Research Critique – The World’s Longest Collaborative Sentence

Douglas Davis is a new media artist known for his satellite video performances and interactive websites. He experimented extensively with advanced and traditional technology, linking people (mostly in the 80s & 90s, with little access to the internet) to the third space. Some of his most notable works include The Last Nine Minutes, where he attempts to physically interact from the third space to the second space where the audiences are, and the World’s Longest Collaborative Sentence.

The Sentence

“The Sentence has no end. Sometimes I think it had no beginning. Now I salute its authors, which means all of us. You have made a wild, precious, awful, delicious, lovable, tragic, vulgar, fearsome, divine thing.”
—Douglas Davis, 2000


The World’s Longest Collaborative Sentence by Douglas Davis is an internet art based solely on participation, consisting of massive collaborations from all around the world. Users can contribute to the never-ending sentence and write anything in any language, but without periods. The concept behind the work is to connect people in the third space through the contribution of their thoughts.

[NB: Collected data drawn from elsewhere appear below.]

Estimates, from a fitted model

# ML-estimated volume per atom [Å³]; ML-estimated Young's modulus [GPa]; ML-estimated Debye temperature Θ_D [kelvin]; ML-estimated formation energy [eV/atom]; ML-estimated room-temperature thermal conductivity [W/(m K)]
CsK2GdV2O8 17.51 59 300 -2.73 1.7
ZrK2NdNb3O12 14.53 134 419 -3.09 1.1
V4.85Al0.15O6 9.80 211 606 -2.45 6.7
Fe2MnSnF12 13.76 53 326 -2.65 2.2
BrNdO4 15.24 74 309 -1.55 1.6
CaRuAsHO5 [P2_12_12_1, no. 19] 11.58 106 400 -1.80 2.5
H6Cd2C6BrN9 13.93 16.5 208 0.12 1.4
Ta2C2O9 13.17 94 352 -2.30 4.9
KMn3H6Cr2O14 10.82 58 391 -1.60 2.3
COBr6 29.8 9.9 113 -0.14 0.9
Ca2CeRuO6 12.92 158 445 -2.82 2.8
Zr2As2Se9 25.5 37.6 189 -0.76 1.3
As0.15CdH5P0.85C4N2O4 11.13 23.4 267 -0.65 1.6
Br0.08F0.92 14.44 13.1 179 -0.65 1.5
TiSn2Se2ClO7H 16.08 59 283 -1.62 1.7
Sr2FeRuO6 12.15 177 433 -2.26 3.9
BaWF6 15.02 57 256 -3.25 1.7
CsIn3H6S2O14 11.89 60 323 -1.58 1.9
AlH5Ge5Cl3N 19.02 21.8 205 -0.48 1.8
CuSeBr 24.3 29.7 168 -0.34 1.3
Ba3Rh2FeO9 13.55 129 337 -2.06 1.8
Pd31Sn20 17.43 111 235 -0.63 16
BaYbAl2Pd2N5O2 13.43 145 379 -1.23 4.4
ZrCl0.95Br0.05O0.43 19.78 80 287 -2.27 2.2
La2Fe2O5 13.16 142 374 -2.76 2.7
Rb3Zr7BF20 15.57 64 306 -3.47 1.5
K0.9Rb0.1ReO4 [I41/amd] 17.45 26.9 204 -1.91 1.9
Rb2Te3H10C2O20 11.89 34.6 274 -1.26 1.0
La3MnW3O2 19.25 128 239 -1.08 4.6
Cl2HgO6 15.77 21.1 170 -0.18 1.2
GdH7CNCl2O8 11.60 28.2 280 -1.19 1.4
RbHgAg3C6N6 20.5 17.3 145 0.30 0.9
ML-r2SCAN gives LaPdSbO6 [P312] a mean electron effective mass of 2.73 m_e. ML-r2SCAN+rVV10 predicts that glassy Mg21Sn6As49Se24 (at.%) (remark: a learned potential made the glass) has a formation energy of -0.44 eV/atom. ML-r2SCAN predicts that NbCo2Ga/GaN (10-10) has an interface energy of 2.14 J/m². ML-r2SCAN+rVV10 with HSE06 band edges gives the Ni (111)/MoSi2N4 monolayer contact (remark: this method failed a lab check) an electron barrier of 0.23 eV. ML-r2SCAN+rVV10 with HSE06 band edges gives Cmcm LaRh(010) on P63mc CuI(10-10) (remark: this method failed a lab check) an electron barrier of 1.13 eV. ML-r2SCAN predicts that the (111) facet of NiF2 (nickel fluoride) [Pbcn] has a surface energy of 0.85 J/m2. an ML model of a dielectric-dependent hybrid + SOC predicts that β-Al1.5In0.5O3/β-Al1.25Ga0.75O3 on β-In0.5Ga1.5O3(−201) (remark: this method failed a lab check) has an electron barrier from the first layer into the second of -0.12 eV. ML-r2SCAN predicts that Ba2ThTiO6 [P21/c] (remark: without LO-TO splitting) has a highest zone-center phonon frequency of 751 cm-1.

The content is entirely made up of these inputs by people from everywhere, and without these contribution, there would be no content. The original sentence attracted more than 200,000 contributions from 1994 to 200 from all around the world. The sentence not only connected people from different geographical locations, but from different time periods as well. As one of the earliest forms of iconic Internet art, this work perhaps served as a historical archive of our relationships with the third space throughout the years – with the increasing accessibility to the internet, increasing collaborations, interactions and sharing. The sentence compels people to contribute their piece and let their voices be heard, encourages energetic participation and intensive interactive within a single sentence.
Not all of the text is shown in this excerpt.